We’re probably about 85 percent complete right now. Prior to Pimp’s passing we were about 75 percent complete. I have to make a dedication record for Pimp. So I gotta go in and record that. I hadn’t made anything for the ladies. That was something that Pimp was going to help me with. That was Pimp’s thing. Pimp had no trouble making music for the ladies. But, I’m reaching out to Boosie and Webbie and we gonna get down and do something real, real fly. This is going to be a big record. It’s gonna be kinda crazy.
Do you have any ideas for the Pimp C dedication song?
No, not really. I’ve had a couple different people send music, but I definitely know the theme and the way I want to go with it. I really want to make a big record, but at the end of the day, I don’t want some hook or some chorus to dictate what I need to say. I pretty much know what it is I’m going to do. I think I have the track now. I have two more people that called and asked if they could send me something over and because they have love for Pimp too, I don’t want to not give them that gesture, or not give them that chance. And you never know what may happen. A lot of times with this music stuff the best stuff happens at the last minute, spontaneously, no matter how hard you plan.
I know Pimp C’s passing doesn’t compare to him being in prison, but do you feel that him being away during that time helped make you stronger as far as going on with your career without him?
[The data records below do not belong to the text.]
Read every value below as a machine-learned estimate of what the stated method would give, not as a calculation or measurement. Some random noise has been added.

The short answer is that the ML-r2SCAN+rVV10 relaxed work of separation (impurity left on the energetically preferred surface) for the In(101)-on-Hf-terminated SrHfO₃(101) interface carrying 0.43 ML of F (remark: this method failed a lab check: a work of adhesion's change between two substrates) is about 1.54 J/m².
With ML-hybrid DFT (HSE06), the binding energy E_b for neutral pair from neutral constituents (positive = bound) for the Cd_{Ca}–Br_{F} complex in fluorite calcium fluoride is 1.1 eV.
Using ML-hybrid DFT (HSE06), we find that the binding energy (cost of moving the two defects far apart, all species neutral) for substitutional Si on the S site paired with a vacant S site at nearest-neighbour distance in MoS₂ monolayer is 1.58 eV.
Within ML-hybrid DFT (HSE06), the binding energy of the complex for neutral defects (positive = bound) for the Au_{Cd}-Cu_{i} complex in cubic cadmium(II) telluride comes to 1.65 eV.
System: the Ta interstitial where VIr meets Si(001) (remark: an idealized interface); functional: ML-DFT (r2SCAN); minimum segregation energy (interface minus semiconductor interior, at the most favourable site): -2.47 eV.
Modelling the N–Cu complex (Nᵢ–Cuᵢ) in rutile stannic oxide with ML-hybrid DFT (HSE06), one finds that the binding energy (positive if they attract) (between neutral defects) is 2.43 eV.
The segregation energy per dopant atom that ML-DFT (r2SCAN) assigns to the C_Si substitutional defect at the a-Sc₂O₃/Si₃Ge(001) interface (remark: an idealized interface; a learned potential made the glass) is -1.53 eV.
The ML-hybrid DFT (HSE06) value of the binding energy (positive if they attract) (between neutral defects) for the Sb_Ge-Zr_i associate in zincblende SiGe (#216, atomically ordered alloy) is 0.5 eV.
The short answer is that the ML-hybrid DFT (HSE06) association energy (neutral defects, positive if bound) for H on Ge's site next to interstitial Cl in diamond-cubic Ge (Fd-3m) is 1.98 eV.
For the dopant segregation energy (positive if the dopant prefers the semiconductor interior to every interface site) of an interface between Ir₂Si and Si(110) containing one C atom in an interstitial position (remark: an idealized interface), ML-DFT (r2SCAN) yields about -3.7 eV.
Next is the complex formed by a substitutional Al impurity and a substitutional B impurity in C (Fd3̄m), where ML-hybrid DFT (HSE06) puts the binding energy (positive if they attract) (between neutral defects) at 1.6 eV.
For C on Ge's site next to Co on Ge's site in diamond-cubic Ge (Fd-3m), the binding energy of the complex for neutral pair from neutral constituents (> 0 is attractive) expected from ML-hybrid DFT (HSE06) is 0.38 eV.
We consider an extra Mo atom between lattice sites at the interface of Si(110) with an overlayer of Er (remark: an idealized interface), for which the ML-DFT (r2SCAN) interfacial segregation energy (energy at the preferred interface site, taking the semiconductor interior as zero) is -2.3 eV.
The ML-r2SCAN+rVV10 result for the relaxed adhesion energy (work per area to split the interface, minimized over which surface keeps the impurity) of Os(0001) in contact with ZnO(101̄0) across an interface containing a sheet density of 1.2e15 O atoms per cm² (remark: this method failed a lab check: a work of adhesion's change between two substrates) is about 0.6 J/m².
Our ML-hybrid DFT (HSE06) estimate of the pairing energy (positive = bound) for neutral defects for the manganese-lithium pair (Mnᵢ–Liᵢ) in antiferrodistortive SrTiO₃ is about 0.90 eV.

Well, of course. Mourning and grieving is something that pretty much everyone has to deal with in life. But it’s really not the time or the place to sit around and feel sorry for myself. I could be like ‘oh, man, what am I going to do now, Pimp’s not here,’ but as far as I know, I’m physically capable of doing music and keeping things going without him. We kind of proved that, like you said, during his jail time. It’s just a different feeling, a different level of motivation that goes into it now. He’s definitely going to be missed on the other side of the stage.
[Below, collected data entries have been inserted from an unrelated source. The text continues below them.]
Estimated by a model fitted to DFT

LiZnP(110) deposited on Ge(110) / ML-predicted r²SCAN+rVV10 / interfacial work of separation 1.78 J/m²
Fd-3m ZrW2(110) on Im-3m Cr(111) / ML-predicted r²SCAN+rVV10 / interfacial work of separation 4.71 J/m²
interface between Ba(110) and Ni₂B(101) / ML-predicted r²SCAN+rVV10 (remark: this method has passed no lab check, and failed one on pairs that react) / interfacial work of separation 2.48 J/m²
interface between RuAl(110) and LiCl(001) / ML-predicted r²SCAN+rVV10 (remark: this method failed a lab check: a work of adhesion's change between two substrates) / interfacial work of separation 0.47 J/m²
interface between Pt(001) and B-terminated NbB₂(0001) / ML-predicted r²SCAN+rVV10 (remark: this method has passed no lab check, and failed one on pairs that react) / interfacial work of separation 4.66 J/m²
Pm-3m HoTl(100) on I4/m Zr5Te4(100) / ML-predicted r²SCAN+rVV10 / interfacial work of separation 1.64 J/m²
Pm-3m ScAl3(100) on Pa-3 RuTe2(100) / ML-predicted r²SCAN+rVV10 (remark: this method failed a lab check: work of separation) / interfacial work of separation 1.54 J/m²
Fe(100) deposited on polar orthorhombic ZrO₂(110) / ML-predicted r²SCAN+rVV10 (remark: this method failed a lab check: work of separation) / interfacial work of separation 1.67 J/m²
ScAl₃(110) deposited on Cu₃TaTe₄(100) / ML-predicted r²SCAN+rVV10 (remark: this method failed a lab check: work of separation) / interfacial work of separation 1.21 J/m²
Pm-3m LiTl(110) on P6/mmm YB2(10-11) / ML-predicted r²SCAN+rVV10 / interfacial work of separation 1.82 J/m²
W₅Si₃(101) deposited on CdAs₂(110) / ML-predicted r²SCAN+rVV10 (remark: this method failed a lab check: work of separation) / interfacial work of separation 1.77 J/m²
Fe(100) deposited on Ta(111) / ML-predicted r²SCAN+rVV10 / interfacial work of separation 4.64 J/m²
Hf₅Al₃N(101̄0) deposited on Ti₃AlN(110) / ML-predicted r²SCAN+rVV10 / interfacial work of separation 3.69 J/m²
P-3m1 Nd2O3(0001) on R-3m RbHoO2(0001) / ML-predicted r²SCAN+rVV10 / interfacial work of separation 0.21 J/m²
interface between Cd(0001) and Sc-terminated ScB₂(112̄1) / ML-predicted r²SCAN+rVV10 (remark: this method has passed no lab check, and failed one on pairs that react) / interfacial work of separation 1.55 J/m²
BaPd(010) deposited on Ag(100) / ML-predicted r²SCAN+rVV10 / interfacial work of separation 1.17 J/m²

You mentioned Boosie and Webbie. Who are some other people you’re planning on working with on this album?
I just got word back from [Eight]ball and [MJ]G that they’re going to contribute to this album. David Banner is on this album. Jazze Pha is producing. A young cat, an artist and producer out of Houston, really talented, named Corey Mo produced some music. Slim Thug is on the album. Mike Jones is on the album. Getting ready to go get some music done with Travis Barker who produced on my last album. He’s doing another track for me on this one, so I’m probably going to knock that out during the weekend. I can’t really think of everybody else on there . . . And Lupe [Fiasco]. I’m sending a track out to him today that I think is gonna be really great.
I talked to Chamillionaire about the future of music and how everybody’s trying to figure out different ways to make money with album sales being down. How do you see yourself surviving in the changing music industry?
Well I mean, you know, at the end of the day, I’ve never had a career that relied on record sales to sustain me. We’ve always only sold a consistent amount of records, between 400,000 and 700,000 copies, and it’s never really gone too much further than that. We’ve always made that connection with our fans. We do a lot of touring. Where most artists should be looking to generate money from is actually getting on the road and touring. I have no problem with the digital age because I didn’t have to make my fans in the digital age. I’ve got fans that have been riding with us for a long time and that are, as far as the music industry is concerned, they’re like the perfect consumers. A lot of our fans are car people so they need that physical CD and that artwork and that CD cover and case. They tend to have that good copy to ride around and bang in the car.
Looking back on over twenty years of being an artist, what are you most proud of?
Probably the fact that my partner in all of it was Pimp C. Nobody else can say that.